Imposes sanctions on foreign individuals involved in actions that threaten the peace, security, or stability of the West Bank, including violence against civilians, property destruction, and terrorism.
Jerrold Nadler
Representative
NY-12
The West Bank Violence Prevention Act of 2025 authorizes the President to impose sanctions, including asset blocking and visa restrictions, on foreign individuals and entities found to be threatening the peace, security, or stability of the West Bank, particularly those involved in violence against civilians, property destruction, or terrorism. It requires the Secretary of the Treasury, in coordination with the Secretary of State, to provide regular reports to Congress on the implementation of these sanctions.
A new piece of legislation, the 'West Bank Violence Prevention Act of 2025,' is on the table, and its main goal, according to its own text, is to address violence and instability in the West Bank, particularly focusing on actions by extremist settlers. The bill states in Section 2 that these activities pose a serious threat not only to peace in the region but also to U.S. foreign policy objectives, like a two-state solution, and even U.S. national security. The core idea? To authorize the President to impose sanctions on foreign individuals deemed responsible for undermining peace and security in the area.
Digging into Section 2, the bill doesn't mince words. It lays out 'Findings' that paint a picture of a volatile situation: 'extremist settler violence, displacement, and property destruction.' These aren't just seen as local issues; Congress, through this bill, would be stating these actions 'constitute an unusual and extraordinary threat to the national security and foreign policy of the United States.' So, the legislation frames itself as a response to a significant international concern with direct implications for American interests, including the safety of U.S. personnel.
So, who exactly could get hit by this, and how hard? Section 3 is where the rubber meets the road. The President would be directed to sanction foreign individuals if they are responsible for, complicit in, or have 'directly or indirectly engaged in' actions threatening the West Bank's peace, security, or stability. This is a wide net, covering everything from directing or implementing threatening policies to participating in violence against civilians, property destruction, or land seizures (Section 3(a)(1)). It also targets leaders of groups involved in these actions, anyone providing 'materially assisted, sponsored, or provided financial, material, or technological support for' sanctioned individuals, or entities owned or controlled by them. Notably, Section 3(a)(5) also includes those who have committed or even 'pose a significant risk of committing' acts of terrorism affecting the West Bank, with 'terrorism' defined in Section 5 as violent acts intended to intimidate civilians or influence governments.
The penalties are serious. First up, asset blocking (Section 3(b)(1)). Using powers from the International Emergency Economic Powers Act (IEEPA) – a law that lets the President regulate international economic transactions during emergencies – any property or financial interests these individuals have in the U.S. (or held by U.S. persons, including foreign branches of U.S. banks) would be frozen. Think locked bank accounts and no moving money around. Second, forget about that U.S. trip (Section 3(b)(2)). Targeted individuals would be inadmissible to the U.S., ineligible for visas, and any current visas would be revoked immediately under the Immigration and Nationality Act. For example, if someone is flagged, their U.S. vacation plans or business trips are off the table.

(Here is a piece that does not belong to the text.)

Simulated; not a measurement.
{"film": "amorphous In–Ga–Zn oxide (In:Ga:Zn = 2:3:1)", "defect": "an oxygen vacancy", "method": "Plane-wave PAW DFT in VASP 6.6.1, with the potentials In_d, Ga_d_GW, Zn, O and H, at 450 eV, in a periodic amorphous cell of about 72 metal atoms, made self-consistent at the one k-point (¼, ¼, ¼). Each run begins with a rough one in PBEsol, which in a charged cell gives a BRMIX warning, as it starts from neutral atoms. Every run is a single point at a structure that r²SCAN relaxed in our DFT code, in a cell that a learned potential had quenched. A defect's structure is a minimum from a search about one site. It needn't be the lowest there, nor its charge the stable one. The cell has one defect for about 100 O, and a uniform background cancels any charge. Its O are matched to the perfect film's by the least movement, which also names any vacant site, and a distance from the defect is from the nearest of that site and its H. r²SCAN and LAK are meta-GGAs, and HSE06 is a screened hybrid. A shift is a core electron's binding energy, as XPS sees it, less its element's mean in the perfect cell. An initial-state shift has no hole, and is that of the depth of r²SCAN's 1s level, for the metals too. A shift with the hole comes from the cost in total energy of taking an electron from one atom's O 1s, In 3d, Ga 2p or Zn 2p shell and out of the cell, while the valence electrons relax, without spin, and the atoms and the other core electrons are held. That cost less the 1s level's depth is set against its mean over eight O, or two atoms of that metal, drawn at random from the perfect cell, and the difference is added to the initial-state shift. A defect's cell is aligned with the perfect one on the levels of the half of the atoms that lie furthest from the defect. The atoms described are any hydroxyl's O, the nearest metal to any H on metal and, where electrons are trapped, the nearby metal or pair of metals whose spheres gain most s electrons in r²SCAN. Beside an H, those must also match the metals that hold the electrons in our DFT code. In a few per cent of traps, the second metal so chosen holds little of them. If that leaves no O or no metal, the most changed one is added, which is that within 4 Å whose 1s level the defect moves most, up or down. In, Ga and Zn count as bonded to O within 2.65, 2.35 and 2.5 Å, and to H within 2.45, 2.2 and 2.25, and H to O within 1.3.", "film's_making": "The film is modelled by 8 cubic, periodic and stoichiometric cells of 174 atoms, with no surface and no hydrogen of their own. A learned potential cooled each from a melt, at 10 K/ps from 1,900 to 700 K, at no pressure. r²SCAN relaxed the cells to zero pressure, though a cube keeps a shear stress of about 1 GPa, and aged them: it put a vacancy (neutral, and +2) or a proton at each O, or a hydride beside each metal atom, relaxed, undid that and relaxed again, and kept any form that was over 0.04 eV lower with no O–O or metal–metal bond. A wider search can still find lower ones. A sputtered or ALD film isn't made so, and its structure may differ.", "known_errors": "An initial-state shift can have the wrong sign beside a defect: in our first 450 or so defects, r²SCAN's hole added 0.4 to 1.0 eV at a hydroxyl, and took 0.3 to 1.0 eV from a metal with trapped electrons, 0.2 ± 0.1 from a hydride's metal and 0.1 ± 0.2 from an O beside a vacancy. Beside a charged defect that was alone, with no free carriers, the shifts would be roughly 0.2 eV higher for each positive charge and lower for each negative one, which can be 100% of them, and that isn't added. The few drawn atoms leave the zero of the shifts with a hole unsure by about 0.04 eV, or 8% of a shift of 0.5 eV. In five defects' cells, a cutoff of 600 eV or four k-points moved r²SCAN's shifts by at most 0.01 eV, or 2% of their mean size. Between gases, such shifts were within about 5% of those of PySCF with all electrons, though each metal had only two or three gases. No larger cell was tried, and no second code has repeated a film.", "lab_check": "Against hydroxyls' measured O 1s shifts in eight crystalline hydroxides and oxyhydroxides, r²SCAN's were 13% (0.15 eV) off on average, mostly too small, which passes our bar of 25%. LAK's were 11% off, and HSE06's 12%. In amorphous InGaZnO₄, ZnGa₂O₄ and ZnAl₂O₄, seven separations of O 1s from a metal's line, less the same in that metal's own oxide, were 78% (0.19 eV) off in r²SCAN, which misses that bar, though the sources themselves scatter by about 0.3 eV. The shifts of metal–metal bonds in GaSe and InSe had the right sign and were 33% too small, but are too few for a test. No shift at a vacancy or a hydride was checked.", "series": "XPS shifts: oxygen vacancies in amorphous In–Ga–Zn oxide (In:Ga:Zn = 2:3:1)", "cell": {"name": "cell 1, site 167", "atoms_with_no_defect": "In24 Ga36 Zn12 O102", "side_Å": 13.03, "film's_density_g/cm³": 5.81}, "charge": "0", "metals_about_the_vacant_site_in_the_perfect_film": "InGa3", "atoms_within_4_Å_of_the_defect_or_described_below,_by_their_numbers_in_this_cell,_xyz_in_Å": "the vacant site: 0.00 0.00 0.00; In 7: -0.95 -0.61 1.37; O 166: 1.72 -0.44 -0.72; Ga 55: -1.54 0.97 -0.80; Ga 46: 1.58 1.42 -0.75; Ga 56: 0.51 -1.34 -1.80; O 120: -0.08 2.11 -0.93; O 129: -1.11 -0.46 -2.03; O 152: 0.21 -2.31 2.00; O 94: -3.19 0.85 0.11; O 145: -0.10 -3.04 -1.36; O 171: 2.72 2.00 0.60; O 111: -2.63 -2.01 1.15; Zn 68: 2.21 -1.67 2.18; Zn 69: 0.51 -3.47 0.43; O 158: -1.69 0.22 3.11; O 72: 1.62 -0.18 3.26; Zn 70: 3.32 -1.71 -0.54; O 100: 2.56 1.94 -2.24", "atoms": [{"line": "O 1s of atom 100", "is": "the most changed O within 4 Å", "neighbours_(and_how_many_O_each_metal_has)": "Ga at 1.85 Å (4 O), Ga at 1.86 Å (4 O), In at 2.13 Å (5 O)", "from_the_defect_Å": 3.92, "in_the_perfect_film": "Ga at 1.81 Å (4 O), Ga at 1.92 Å (5 O), In at 2.12 Å (6 O)", "moved_from_there_Å": 0.2, "initial-state_shift_in_r²SCAN_eV": 0.23, "of_which_the_change_from_the_perfect_film_eV": 0.7, "shift_with_the_hole_eV": {"r²SCAN": 0.4, "LAK": 0.43, "HSE06": 0.43}}, {"line": "In 3d of atom 7", "is": "a metal with a share of the trapped electrons", "neighbours": "O at 2.08, 2.15 and 2.20 Å; nearest metal Ga at 2.75 Å", "from_the_defect_Å": 1.77, "in_the_perfect_film": "O at 2.01, 2.04, 2.08, 2.21 and 2.32 Å; nearest metal Zn at 3.16 Å", "moved_from_there_Å": 0.47, "s_electrons_gained_in_r²SCAN": 0.2, "initial-state_shift_in_r²SCAN_eV": -0.25, "of_which_the_change_from_the_perfect_film_eV": 0.07, "shift_with_the_hole_eV": {"r²SCAN": -0.92, "LAK": -0.94, "HSE06": -0.99}}], "other_atoms_within_4_Å": {"columns": "the atom (and its neighbours), its distance from the defect in Å, its initial-state shift in r²SCAN, and the change in that from the perfect film, in eV", "rows": ["O 166 (Ga2Zn, was InGa2Zn) 1.92 0.57 0.48", "Ga 55 (4 O, was 5 O) 1.99 0.34 0.42", "Ga 46 (4 O, was 5 O) 2.25 0.07 0.26", "Ga 56 (4 O, was 5 O) 2.30 0.28 0.24", "O 120 (Ga2Zn) 2.31 0.06 0.47", "O 129 (Ga3) 2.36 0.74 0.53", "O 152 (InGaZn2) 3.06 -0.13 0.02", "O 94 (In2Ga) 3.30 -0.11 -0.06", "O 145 (InGaZn2) 3.34 0.43 0.39", "O 171 (Ga3) 3.43 0.58 0.10", "O 111 (In3) 3.50 -0.48 -0.04", "Zn 68 (5 O) 3.53 0.42 -0.17", "Zn 69 (4 O) 3.53 0.24 0.07", "O 158 (In3) 3.55 -0.62 -0.23", "O 72 (Ga2Zn, was InGaZn) 3.64 -0.65 -0.18", "Zn 70 (4 O) 3.77 0.52 0.13"]}, "initial-state_shifts_in_r²SCAN_of_the_cell's_101_O": {"mean_change_from_the_perfect_film_of_the_11_within_4_Å_eV": 0.2, "greatest_eV": {"here": 1.21, "at_the_same_sites_in_the_perfect_film": 1.22}, "number_over_+0.8_eV": {"here": 4, "at_the_same_sites_in_the_perfect_film": 3}}, "mean_seconds_for_one_hole_on_16_vCPUs,_with_the_last_two_starting_from_r²SCAN's_orbitals": {"the start in PBEsol": 381, "r²SCAN": 588, "LAK": 698, "HSE06": 3465}, "run_times": ["r²SCAN ground state, with core levels and field gradients, in VASP, 2 runs (173 to 174 atoms): 422 to 530 s each on 16 vCPUs (AMD EPYC).", "single points with a core hole in r²SCAN, then LAK, then HSE06, in VASP, 2 runs (173 atoms): 4,834 to 5,432 s each on 16 vCPUs (AMD EPYC).", "LAK ground state, with core levels and field gradients, in VASP (173 atoms): 1,147 s on 16 vCPUs (AMD EPYC).", "HSE06 ground state, with core levels and field gradients, in VASP (173 atoms): 2,831 s on 16 vCPUs (Intel Xeon)."]}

Now, here's a point to watch: terms like 'actions that threaten the peace, security, or stability' or being 'complicit in' (Section 3(a)(1)) are quite broad. How these are interpreted in practice will be crucial in determining who actually faces these stiff penalties.
Even with these tough measures, Section 3 includes a few ways out. The travel ban part has exceptions (Section 3(c)). It won't apply if someone needs to enter the U.S. for official UN business under the Agreement regarding the Headquarters of the United Nations. There's also a potential pass if their entry is deemed necessary for 'important United States law enforcement objectives,' based on a recommendation from the Attorney General.
Then come the waivers (Section 3(d)). The Secretary of State or Homeland Security can waive the travel ban if they determine the person's entry 'would not be contrary to the interests of the United States.' This 'national security' waiver is pretty broad and gives significant discretion. What's more, Section 3(d)(2) allows them to skip giving prior notice to the sanctioned individual about this waiver if there's a national security threat, arguing that a heads-up could allow funds to be moved before sanctions bite. While this aims to make sanctions effective, it could mean less transparency around who gets a pass and why, at least initially.
To ensure some level of oversight, Section 4 mandates regular updates. Starting within 90 days of the Act becoming law, and every 90 days thereafter, the Secretary of the Treasury, working with the Secretary of State, must submit a report to relevant congressional committees (like Foreign Affairs and Finance in the House, and Foreign Relations and Banking in the Senate, as defined in Section 5). This report is required to detail how the Act is being implemented and, importantly, must include the names of any individuals sanctioned under it. This provides a mechanism for Congress to track who is being targeted and how the executive branch is using these powers.